Given these skeleton structures for data frames of Intervals and Sightings, what approach in R can best match the most recent sightings with the corresponding intervals?
Intervals {
startTime (integer)
endTime (integer)
uidMostRecentSightingFamilyDescA
uidMostRecentSightingFamilyDescB
uidMostRecentSightingFamilyDescC
...
}
where:
familyDescr A,B,... are interesting,
Intervals do not overlap,
time of most recent siting <= endTime of Interval
Sightings {
uid
times
familyName
familyDescr
commonName
genusSpecies
}
where:
a sighting may appear in multiple Intervals,
family names and descriptions are unique,
any commonName/genusSpecies may appear with multiple familyNames & Descrs
code to generate sample Sightings and Intervals
library(readr)
library(dplyr)
csv<-'
#$Log: birds.csv,v $
#Revision 1.1 2023/12/26 20:49:13 dutky
#Initial revision
#
#
familyName,familyDescr,commonName,genusSpecies
passeriformes,perchingBirds,houseSparrow,passerDomesticus
passeriformes,perchingBirds,americanRobin,turdusMigratorius
passeriformes,perchingBirds,europeanStarling,sturnusVulgaris
passeriformes,perchingBirds,northernCardinal,cardinalisCardinalis
accipitriformes,birdsOfPrey,baldEagle,haliaeetusLeucocephalus
accipitriformes,birdsOfPrey,redTailedHawk,buteoJamaicensis
accipitriformes,birdsOfPrey,peregrineFalcon,falcoPeregrinus
strigiformes,owls,barnOwl,tytoAlba
strigiformes,owls,greatHornedOwl,buboVirginianus
strigiformes,owls,snowyOwl,buboScandiacus
anseriformes,waterfowl,mallard,anasPlatyrhynchos
anseriformes,waterfowl,canadaGoose,brantaCanadensis
anseriformes,waterfowl,mandarinDuck,aixGalericulata
galliformes,gamebirds,chicken,gallusGallusDomesticus
galliformes,gamebirds,wildTurkey,meleagrisGallopavo
galliformes,gamebirds,quail,coturnixCoturnix
columbiformes,pigeonsAndDoves,rockPigeon,columbaLivia
columbiformes,pigeonsAndDoves,mourningDove,zenaidaMacroura
psittaciformes,parrots,budgerigar,melopsittacusUndulatus
psittaciformes,parrots,africanGreyParrot,psittacusErithacus
psittaciformes,parrots,scarletMacaw,araMacao
coraciiformes,kingfishersAndBeeEaters,beltedKingfisher,megaceryleAlcyon
coraciiformes,kingfishersAndBeeEaters,europeanBeeEater,meropsApiaster
apodiformes,swiftsAndHummingbirds,commonSwift,apusApus
apodiformes,swiftsAndHummingbirds,rubyThroatedHummingbird,archilochusColubris
struthioniformes,ostriches,commonOstrich,struthioCamelus
suliformes,cormorantsAndGannets,greatCormorant,phalacrocoraxCarbo
suliformes,cormorantsAndGannets,northernGannet,morusBassanus
'
birds<-invisible(read_csv(csv,comment="#"))

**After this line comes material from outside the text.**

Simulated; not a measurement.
{"formula": "Hf3Zr3Pt4", "space_group": "Pm", "property": "relaxed structure and formation energy", "method": {"name": "r²SCAN", "program": "dft", "known_error": "On alloys and other crystals with few anions or none in our tests, it missed measured formation enthalpies by 0.05 eV per atom and volumes by 1.5% on average. Its competing phases and elements may have used any of our builds. Put on one zero, their energies agreed within 0.13 meV per atom in nine of ten, but about one magnetic run in fifty ended in another state."}, "notes": ["DFT took every step of the relaxation. No distortion of lower symmetry was looked for, except any that an order of spins or orbitals brings, so the crystal may be unstable against one.", "The values with spin–orbit coupling rest on a further run, with no atom moved. All the others leave it out.", "The hull is built from a list of measured and predicted phases of these elements, in the same method. Most of those were relaxed by a learned potential and then loosely by DFT, which in a few left the potential's cell as it was.", "In our tests the cohesive energies of 22 transition metals missed by 0.4 eV per atom on average, and a compound carries its elements' errors in proportion.", "The states at the Fermi level are averaged over about 0.1 eV.", "A label such as Hf1 counts that element's sites, in the structure's order.", "The formation energy is relative to hcp Hf, ω-Zr (lower in r²SCAN than its usual form) and fcc Pt.", "Our list of phases has no other structure of this formula, so none was compared."], "caution": "Some of these results are doubtful; see the notes after them.", "structure": {"cell": {"a": 6.584, "b": 4.192, "c": 7.242, "beta": 91.22}, "sites": [["Hf", "1a", 0, 0, 0], ["Hf", "1a", 0.494, 0, 0.5001], ["Hf", "1b", 0.6686, 0.5, 0.1696], ["Zr", "1b", 0.1656, 0.5, 0.3266], ["Zr", "1b", 0.3254, 0.5, 0.8269], ["Zr", "1b", 0.8239, 0.5, 0.6692], ["Pt", "1a", 0.1256, 0, 0.6418], ["Pt", "1a", 0.3743, 0, 0.1432], ["Pt", "1a", 0.6297, 0, 0.8574], ["Pt", "1a", 0.8589, 0, 0.3524]], "relaxed_in": "r²SCAN", "before_relaxation": {"source": "a calculated one from the Alexandria database", "space_group": "Pm", "cell": {"a": 6.638, "b": 4.194, "c": 7.258, "beta": 91.61}, "sites": [["Hf", "1a", 0, 0, 0], ["Hf", "1a", 0.4923, 0, 0.5008], ["Hf", "1b", 0.6676, 0.5, 0.1686], ["Zr", "1b", 0.1639, 0.5, 0.3274], ["Zr", "1b", 0.3235, 0.5, 0.8272], ["Zr", "1b", 0.8227, 0.5, 0.6682], ["Pt", "1a", 0.1249, 0, 0.6399], ["Pt", "1a", 0.374, 0, 0.1424], ["Pt", "1a", 0.6298, 0, 0.8592], ["Pt", "1a", 0.8551, 0, 0.3521]]}}, "values": {"formation_energy_eV_per_atom": -0.889, "energy_above_hull_meV_per_atom": 101, "cohesive_energy_eV_per_atom": 6.78, "band_gap_eV": 0.0, "states_at_fermi_level_per_eV_per_atom": 0.93, "unenhanced_sommerfeld_coefficient_mJ_per_K2_per_mol_of_atoms": 2.19, "density_g_per_cm3": 13.21, "volume_Å3_per_atom": 19.98, "magnetic_order": "none", "formation_energy_with_spin_orbit_eV_per_atom": -0.894, "band_gap_with_spin_orbit_eV": 0.0, "states_at_fermi_level_with_spin_orbit_per_eV_per_atom": 0.93, "dimensions_of_bonding": 3, "is_polar": true, "nearest_neighbours_Å": {"Hf–Pt": 2.63, "Zr–Pt": 2.8}, "neighbours": {"Hf1 and Hf2": "4 Pt at 2.63 to 2.74 Å, 6 Zr at 3.24 to 3.37 Å and 2 Hf at 3.28 to 3.40 Å [distorted cuboctahedron]", "Hf3": "6 Pt (2 at 2.77, 2 at 2.86 and 2 at 3.09 Å), 4 Hf (2 at 3.28 and 2 at 3.40 Å) and 5 Zr at 3.32 to 3.79 Å", "Zr1 and Zr3": "6 Pt at 2.82 to 3.12 Å, 6 Hf at 3.24 to 3.79 Å and 3 Zr at 3.38 to 3.79 Å", "Zr2": "6 Pt (2 at 2.80, 2 at 2.90 and 2 at 3.12 Å), 5 Hf (2 at 3.27, 1 at 3.32 and 2 at 3.37 Å) and 4 Zr at 3.47 to 3.79 Å", "Pt1": "2 Hf at 2.65 and 2.74 Å, 1 Pt at 2.71 Å and 6 Zr (2 at 2.80, 2 at 2.90 and 2 at 3.11 Å)", "Pt2": "4 Hf (1 at 2.65, 1 at 2.69 and 2 at 2.86 Å), 1 Pt at 2.69 Å and 4 Zr (2 at 2.85 and 2 at 3.12 Å)", "Pt3": "4 Hf (1 at 2.63, 1 at 2.72 and 2 at 3.09 Å), 1 Pt at 2.69 Å and 4 Zr (2 at 2.82 and 2 at 2.90 Å)", "Pt4": "4 Hf (1 at 2.65, 1 at 2.73 and 2 at 2.77 Å), 1 Pt at 2.71 Å and 4 Zr (2 at 2.92 and 2 at 3.12 Å)"}, "lowest_mixture_of_other_formulas": [{"formula": "HfZrPt", "space_group": "Pnma", "share_of_atoms": 0.6, "formation_energy_eV_per_atom": -0.842, "structure_is_by_analogy": true}, {"formula": "HfPt", "space_group": "Cmcm", "share_of_atoms": 0.2, "formation_energy_eV_per_atom": -1.221, "structure_is_from": "the Materials Project"}, {"formula": "ZrPt", "space_group": "Cmcm", "share_of_atoms": 0.2, "formation_energy_eV_per_atom": -1.207, "structure_is_from": "the Materials Project"}], "energy_above_that_mixture_meV_per_atom": 101, "lower_form_from_a_second_start": {"space_group": "Pm", "cell": {"a": 7.424, "b": 3.425, "c": 7.732, "beta": 90.31}, "sites": [["Hf", "1a", 0, 0, 0], ["Hf", "1a", 0.4936, 0, 0.4991], ["Hf", "1b", 0.6687, 0.5, 0.173], ["Zr", "1b", 0.1548, 0.5, 0.3266], ["Zr", "1b", 0.3384, 0.5, 0.8296], ["Zr", "1b", 0.8262, 0.5, 0.6729], ["Pt", "1a", 0.134, 0, 0.6293], ["Pt", "1a", 0.3637, 0, 0.1327], ["Pt", "1a", 0.6389, 0, 0.8836], ["Pt", "1a", 0.8562, 0, 0.3798]]}}, "notes_on_the_results": {"notes": ["Started from a learned potential's guess instead, DFT relaxes the crystal into another form, with space group Pm and 19.66 Å³ per atom, which is 32 meV per atom lower, and which the energy above the hull doesn't count.", "Neighbours in that form: Hf1 and Hf2 have 4 Pt at 2.82 to 3.16 Å, 6 Zr at 3.26 to 3.32 Å and 4 Hf at 3.29 to 3.42 Å. Hf3 has 6 Pt (2 at 2.72, 2 at 2.83 and 2 at 2.85 Å), 6 Hf (2 at 3.29, 2 at 3.32 and 2 at 3.42 Å) and 1 Zr at 3.60 Å. Zr1 and Zr3 have 6 Pt at 2.75 to 2.90 Å, 4 Hf at 3.26 to 3.32 Å and 2 Zr at 3.42 Å. Zr2 has 6 Pt (2 at 2.76, 2 at 2.84 and 2 at 2.91 Å), 5 Hf (2 at 3.29, 2 at 3.32 and 1 at 3.60 Å) and 2 Zr at 3.42 Å. Pt1 has 6 Zr (2 at 2.76, 2 at 2.88 and 2 at 2.90 Å), 1 Pt at 2.82 Å and 2 Hf at 2.86 and 3.04 Å. Pt2 has 4 Zr (2 at 2.76 and 2 at 2.91 Å), 1 Pt at 2.81 Å and 4 Hf (2 at 2.85, 1 at 2.88 and 1 at 2.99 Å). Pt3 has 4 Zr (2 at 2.75 and 2 at 2.84 Å), 1 Pt at 2.81 Å and 4 Hf (1 at 2.82, 2 at 2.83 and 1 at 3.16 Å). Pt4 has 4 Hf (2 at 2.72, 1 at 2.85 and 1 at 3.13 Å), 1 Pt at 2.82 Å and 4 Zr (2 at 2.83 and 2 at 2.85 Å).", "The other values and the later notes are of the crystal, and not of that form.", "No lower state came from starting with parallel or opposed spins."]}, "run_times": {"relaxation_and_ground_state": ["The learned potential PET-MAD, first guess at the structure, which DFT may not use (10 atoms): 7 s on 4 vCPUs (AMD EPYC).", "r²SCAN single point, 6 runs (10 atoms): from 34 s (180 k-points, light settings) to 2.0 min (60 k-points, spin-polarised) on 4 vCPUs (Intel Xeon), summing to 6.2 min.", "r²SCAN single point, 36 runs: from 13 s (10 atoms, 160 k-points, spin-polarised, light settings) to 66 s (20 atoms, 90 k-points, spin-polarised, light settings) on 16 vCPUs (Intel Xeon), summing to 15 min.", "r²SCAN relaxation, 4 runs (10 atoms): from 9 s (72 k-points, 4 steps) to 37 s (192 k-points, 9 steps) on 16 vCPUs, summing to 91 s.", "r²SCAN single point with band energies (10 atoms, 216 k-points, bands at 310 k-points): 29 s on 16 vCPUs (AMD EPYC).", "r²SCAN single point with density of states (10 atoms, 96 k-points, 768-point k-mesh for the density of states): 26 s on 16 vCPUs (Intel Xeon).", "r²SCAN+SOC single point with density of states (10 atoms, 96 k-points, 768-point k-mesh for the density of states): 72 s on 16 vCPUs (Intel Xeon).", "Together these used 5.5 vCPU-hours."]}}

genIntervals<-function(count) {
intervals<-(list())
intervals$starts<- sort(sample(1:65536,count))
intervals$ends<-intervals$starts*0
intervals$endMax<-c(intervals$starts[-1],sum(intervals$starts))
families<- unique(birds$familyDescr)
theseFamilies<-sample(families,sample(1:length(families),1))
for(i in theseFamilies) intervals[[i]]=rep(NA,length(intervals$starts))
a<-intervals %>% as_tibble() %>%
mutate(
ends=mapply(FUN=function(a,b) sample(a:b,1),starts,endMax),
) %>%
select( -endMax)
a
}
genSightings<-function(count=10) {
birds[sample(1:nrow(birds),count,replace=TRUE),] %>%
mutate( times=sample(1:65536,count,replace=TRUE),
uid=1:n()
) %>%
arrange(times)
}
intervals<-genIntervals(10)
sightings<-genSightings(100)